## DOCUMENT SEGMENT

Experiments on PIV in biomimetic studies are often conducted on an object fixed at a particular point, such as a flapping mechanism [25,35,36] or an actual wing [18,33,37]. For analyses of the flow field of a real hovering insect, a living specimen is often fixed at a point [18,26,33]. The flow structure might differ since the insect may try to break free and thus display a varied wing motion if it becomes stuck. According to previous studies, there has been little research on the flow field of a real hovering butterfly. We endeavored and took on a challenge in the current study. A high-speed camera (Phantom v7.3) operated at a sample rate of 1000 Hz with a resolution of 1024 × 768 pixels was used to record the variation in the flow field. The post-image process was implemented with commercial software (Insight 4G). Alumina powders with a particle diameter of 3 μm were chosen as the tracer particles. A tracer particle was considered appropriate when the settling velocity, denoted as $u_{\infty }=$ gd_p²(ρ_p − ρ_f)/18μ, was much lower than the flow velocity [38], where ρ_p and ρ_f are the particle and fluid densities, respectively; d_p denotes the diameter of a particle; g denotes gravity; and μ denotes the fluid viscosity. The value of the settling velocity was of order 10⁻³–10⁻⁴, which was much smaller than the flow field velocity; the tracer particle was hence suitable for the experiment.

## INSTRUCTIONS TO FOLLOW
According to the passage on PIV in biomimetic studies, what material and particle diameter were chosen for the tracer particles?

## MATERIAL PROVIDED
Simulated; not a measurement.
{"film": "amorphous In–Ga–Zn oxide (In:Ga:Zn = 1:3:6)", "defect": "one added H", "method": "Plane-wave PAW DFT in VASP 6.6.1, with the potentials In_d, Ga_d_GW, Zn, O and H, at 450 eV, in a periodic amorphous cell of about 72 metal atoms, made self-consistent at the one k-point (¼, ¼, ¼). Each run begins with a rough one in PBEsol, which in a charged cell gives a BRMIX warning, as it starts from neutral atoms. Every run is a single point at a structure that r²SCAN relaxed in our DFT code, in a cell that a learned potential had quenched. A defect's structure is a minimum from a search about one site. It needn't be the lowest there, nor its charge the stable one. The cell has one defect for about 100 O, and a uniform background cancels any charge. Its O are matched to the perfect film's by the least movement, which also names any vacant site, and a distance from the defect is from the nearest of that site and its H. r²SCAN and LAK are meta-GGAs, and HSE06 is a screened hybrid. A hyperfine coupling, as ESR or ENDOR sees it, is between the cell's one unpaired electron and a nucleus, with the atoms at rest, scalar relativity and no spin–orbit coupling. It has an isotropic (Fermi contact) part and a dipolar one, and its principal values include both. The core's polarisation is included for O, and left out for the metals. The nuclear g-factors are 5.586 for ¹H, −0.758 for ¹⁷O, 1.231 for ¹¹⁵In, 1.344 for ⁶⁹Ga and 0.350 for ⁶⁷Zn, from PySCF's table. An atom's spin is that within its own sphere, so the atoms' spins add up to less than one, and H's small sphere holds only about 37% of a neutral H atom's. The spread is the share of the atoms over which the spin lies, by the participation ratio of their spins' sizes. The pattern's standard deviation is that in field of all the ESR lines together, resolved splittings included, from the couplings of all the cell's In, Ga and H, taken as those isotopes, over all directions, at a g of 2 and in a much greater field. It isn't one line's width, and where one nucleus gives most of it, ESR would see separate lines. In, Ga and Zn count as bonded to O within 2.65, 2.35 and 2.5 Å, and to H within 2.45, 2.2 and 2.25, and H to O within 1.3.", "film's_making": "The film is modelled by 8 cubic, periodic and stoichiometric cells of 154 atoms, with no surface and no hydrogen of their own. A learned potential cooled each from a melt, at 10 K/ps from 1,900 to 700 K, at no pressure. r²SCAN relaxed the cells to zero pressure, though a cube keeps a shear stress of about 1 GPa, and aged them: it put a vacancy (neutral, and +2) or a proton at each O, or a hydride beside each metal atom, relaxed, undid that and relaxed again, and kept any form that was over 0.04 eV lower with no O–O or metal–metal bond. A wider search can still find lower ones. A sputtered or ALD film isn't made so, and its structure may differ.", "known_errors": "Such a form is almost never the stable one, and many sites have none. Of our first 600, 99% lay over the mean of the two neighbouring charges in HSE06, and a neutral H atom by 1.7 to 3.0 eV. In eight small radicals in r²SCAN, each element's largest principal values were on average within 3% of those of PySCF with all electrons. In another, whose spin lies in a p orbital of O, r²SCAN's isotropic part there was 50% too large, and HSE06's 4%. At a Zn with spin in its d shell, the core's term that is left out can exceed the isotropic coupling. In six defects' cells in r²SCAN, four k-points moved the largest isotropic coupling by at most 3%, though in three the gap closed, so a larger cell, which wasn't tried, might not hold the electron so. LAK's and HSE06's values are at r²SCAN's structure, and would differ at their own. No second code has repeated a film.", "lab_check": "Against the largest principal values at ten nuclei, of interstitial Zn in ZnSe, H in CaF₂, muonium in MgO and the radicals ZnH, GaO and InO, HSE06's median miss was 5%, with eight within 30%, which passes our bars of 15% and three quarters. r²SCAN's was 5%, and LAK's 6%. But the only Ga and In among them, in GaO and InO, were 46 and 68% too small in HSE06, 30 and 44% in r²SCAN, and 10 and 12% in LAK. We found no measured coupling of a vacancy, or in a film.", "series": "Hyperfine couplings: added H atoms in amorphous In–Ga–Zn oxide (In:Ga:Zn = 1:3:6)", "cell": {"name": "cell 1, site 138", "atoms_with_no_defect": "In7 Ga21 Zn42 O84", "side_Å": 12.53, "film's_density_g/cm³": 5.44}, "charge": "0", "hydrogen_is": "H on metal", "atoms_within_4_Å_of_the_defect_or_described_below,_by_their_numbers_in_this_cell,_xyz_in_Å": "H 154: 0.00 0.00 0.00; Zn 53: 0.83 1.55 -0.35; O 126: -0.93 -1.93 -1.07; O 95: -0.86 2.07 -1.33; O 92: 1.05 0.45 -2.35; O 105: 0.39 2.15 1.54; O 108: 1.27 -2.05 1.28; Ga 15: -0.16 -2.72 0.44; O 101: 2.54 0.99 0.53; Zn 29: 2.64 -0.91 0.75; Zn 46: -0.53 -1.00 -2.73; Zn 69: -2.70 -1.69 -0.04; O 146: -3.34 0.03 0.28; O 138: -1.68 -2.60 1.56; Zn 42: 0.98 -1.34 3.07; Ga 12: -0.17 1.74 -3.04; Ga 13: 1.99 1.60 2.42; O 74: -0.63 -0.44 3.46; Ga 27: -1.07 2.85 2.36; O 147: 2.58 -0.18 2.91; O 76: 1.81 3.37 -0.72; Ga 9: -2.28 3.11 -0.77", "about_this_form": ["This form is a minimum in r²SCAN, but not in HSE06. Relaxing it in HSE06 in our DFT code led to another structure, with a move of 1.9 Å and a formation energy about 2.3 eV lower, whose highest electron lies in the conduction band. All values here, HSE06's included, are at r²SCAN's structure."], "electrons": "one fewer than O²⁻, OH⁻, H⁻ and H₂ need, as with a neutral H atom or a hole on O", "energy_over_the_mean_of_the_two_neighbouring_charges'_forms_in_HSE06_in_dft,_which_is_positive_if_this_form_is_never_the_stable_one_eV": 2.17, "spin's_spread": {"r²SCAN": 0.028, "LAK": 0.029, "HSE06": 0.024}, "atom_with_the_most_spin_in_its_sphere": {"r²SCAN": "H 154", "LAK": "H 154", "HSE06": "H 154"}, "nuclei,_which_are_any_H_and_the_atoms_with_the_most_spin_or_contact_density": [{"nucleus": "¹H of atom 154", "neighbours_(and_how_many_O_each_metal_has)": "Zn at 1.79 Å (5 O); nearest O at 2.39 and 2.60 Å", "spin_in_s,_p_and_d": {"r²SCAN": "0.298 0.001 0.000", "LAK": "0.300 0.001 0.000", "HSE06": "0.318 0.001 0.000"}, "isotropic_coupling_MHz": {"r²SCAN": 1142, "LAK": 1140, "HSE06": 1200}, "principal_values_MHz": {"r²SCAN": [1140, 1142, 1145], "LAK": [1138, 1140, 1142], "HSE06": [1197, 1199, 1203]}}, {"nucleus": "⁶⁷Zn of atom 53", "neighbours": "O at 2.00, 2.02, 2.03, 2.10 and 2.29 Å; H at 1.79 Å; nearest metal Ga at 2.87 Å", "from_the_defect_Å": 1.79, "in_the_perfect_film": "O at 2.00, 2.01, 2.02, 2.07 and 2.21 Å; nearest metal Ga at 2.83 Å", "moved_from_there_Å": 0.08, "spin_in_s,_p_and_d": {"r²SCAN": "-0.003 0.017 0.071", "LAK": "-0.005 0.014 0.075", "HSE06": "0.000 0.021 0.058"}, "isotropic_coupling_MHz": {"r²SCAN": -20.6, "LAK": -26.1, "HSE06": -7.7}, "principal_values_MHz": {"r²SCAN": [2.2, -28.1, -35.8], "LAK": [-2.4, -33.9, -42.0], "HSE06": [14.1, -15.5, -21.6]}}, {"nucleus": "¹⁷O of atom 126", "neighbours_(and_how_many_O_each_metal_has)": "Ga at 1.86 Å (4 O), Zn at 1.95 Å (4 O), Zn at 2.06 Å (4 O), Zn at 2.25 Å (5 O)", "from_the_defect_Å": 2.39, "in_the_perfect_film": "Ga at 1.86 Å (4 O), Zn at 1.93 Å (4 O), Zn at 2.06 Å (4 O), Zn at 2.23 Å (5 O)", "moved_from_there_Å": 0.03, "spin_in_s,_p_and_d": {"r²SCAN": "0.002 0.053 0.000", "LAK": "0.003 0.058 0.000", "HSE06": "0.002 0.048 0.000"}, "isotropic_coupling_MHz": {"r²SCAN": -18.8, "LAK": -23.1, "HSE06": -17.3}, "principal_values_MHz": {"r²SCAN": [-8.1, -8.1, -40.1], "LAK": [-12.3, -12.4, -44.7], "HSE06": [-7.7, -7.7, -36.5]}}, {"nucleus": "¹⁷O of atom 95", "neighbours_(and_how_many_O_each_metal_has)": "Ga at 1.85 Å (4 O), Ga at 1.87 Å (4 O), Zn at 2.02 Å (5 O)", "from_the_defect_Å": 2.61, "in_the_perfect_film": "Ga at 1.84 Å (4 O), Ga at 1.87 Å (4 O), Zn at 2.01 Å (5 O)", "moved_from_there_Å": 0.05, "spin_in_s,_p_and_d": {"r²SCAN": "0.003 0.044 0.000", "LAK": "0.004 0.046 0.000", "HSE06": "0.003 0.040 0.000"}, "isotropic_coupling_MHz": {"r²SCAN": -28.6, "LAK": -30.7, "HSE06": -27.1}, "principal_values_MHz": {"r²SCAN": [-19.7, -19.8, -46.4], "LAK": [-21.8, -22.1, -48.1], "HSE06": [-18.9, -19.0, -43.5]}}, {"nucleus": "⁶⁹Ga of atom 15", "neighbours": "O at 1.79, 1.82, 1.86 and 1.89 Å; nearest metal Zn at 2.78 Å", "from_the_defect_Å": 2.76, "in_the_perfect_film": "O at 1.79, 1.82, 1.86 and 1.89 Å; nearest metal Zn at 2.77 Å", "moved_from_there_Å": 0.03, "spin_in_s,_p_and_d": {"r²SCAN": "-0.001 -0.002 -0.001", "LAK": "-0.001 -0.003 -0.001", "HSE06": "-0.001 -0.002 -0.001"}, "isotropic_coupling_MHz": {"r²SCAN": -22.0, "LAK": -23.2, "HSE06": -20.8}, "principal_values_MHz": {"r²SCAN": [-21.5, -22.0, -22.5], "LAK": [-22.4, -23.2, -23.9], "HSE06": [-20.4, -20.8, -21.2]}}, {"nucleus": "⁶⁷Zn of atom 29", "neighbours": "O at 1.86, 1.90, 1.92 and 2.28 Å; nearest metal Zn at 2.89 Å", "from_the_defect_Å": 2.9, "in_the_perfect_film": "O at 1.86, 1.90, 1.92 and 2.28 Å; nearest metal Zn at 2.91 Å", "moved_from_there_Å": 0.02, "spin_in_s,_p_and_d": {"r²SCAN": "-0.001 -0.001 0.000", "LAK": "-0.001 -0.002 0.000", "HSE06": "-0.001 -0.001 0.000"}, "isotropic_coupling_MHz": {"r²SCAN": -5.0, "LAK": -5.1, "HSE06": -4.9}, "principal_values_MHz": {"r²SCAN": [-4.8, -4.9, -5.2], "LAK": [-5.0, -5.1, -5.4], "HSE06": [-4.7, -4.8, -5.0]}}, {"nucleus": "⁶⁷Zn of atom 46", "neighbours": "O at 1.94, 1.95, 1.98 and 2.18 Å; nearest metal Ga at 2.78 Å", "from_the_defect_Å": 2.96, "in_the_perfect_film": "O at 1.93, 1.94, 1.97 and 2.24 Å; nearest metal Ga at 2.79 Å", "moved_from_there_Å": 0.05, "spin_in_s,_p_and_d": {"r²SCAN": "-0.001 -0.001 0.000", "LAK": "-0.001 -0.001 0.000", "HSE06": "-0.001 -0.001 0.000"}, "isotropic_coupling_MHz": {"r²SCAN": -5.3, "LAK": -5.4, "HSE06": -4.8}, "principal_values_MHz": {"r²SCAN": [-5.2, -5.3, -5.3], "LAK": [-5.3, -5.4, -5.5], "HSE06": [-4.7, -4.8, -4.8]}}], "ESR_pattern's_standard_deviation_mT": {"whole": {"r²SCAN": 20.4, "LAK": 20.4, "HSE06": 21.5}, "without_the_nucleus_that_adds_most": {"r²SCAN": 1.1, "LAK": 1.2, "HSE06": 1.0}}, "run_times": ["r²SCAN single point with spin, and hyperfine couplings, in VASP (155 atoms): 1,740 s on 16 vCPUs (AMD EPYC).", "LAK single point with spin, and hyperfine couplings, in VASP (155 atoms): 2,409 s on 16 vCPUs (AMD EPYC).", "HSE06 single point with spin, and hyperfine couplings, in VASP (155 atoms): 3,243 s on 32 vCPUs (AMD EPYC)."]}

## EXPECTED OUTPUT
Alumina powders with a particle diameter of 3 μm.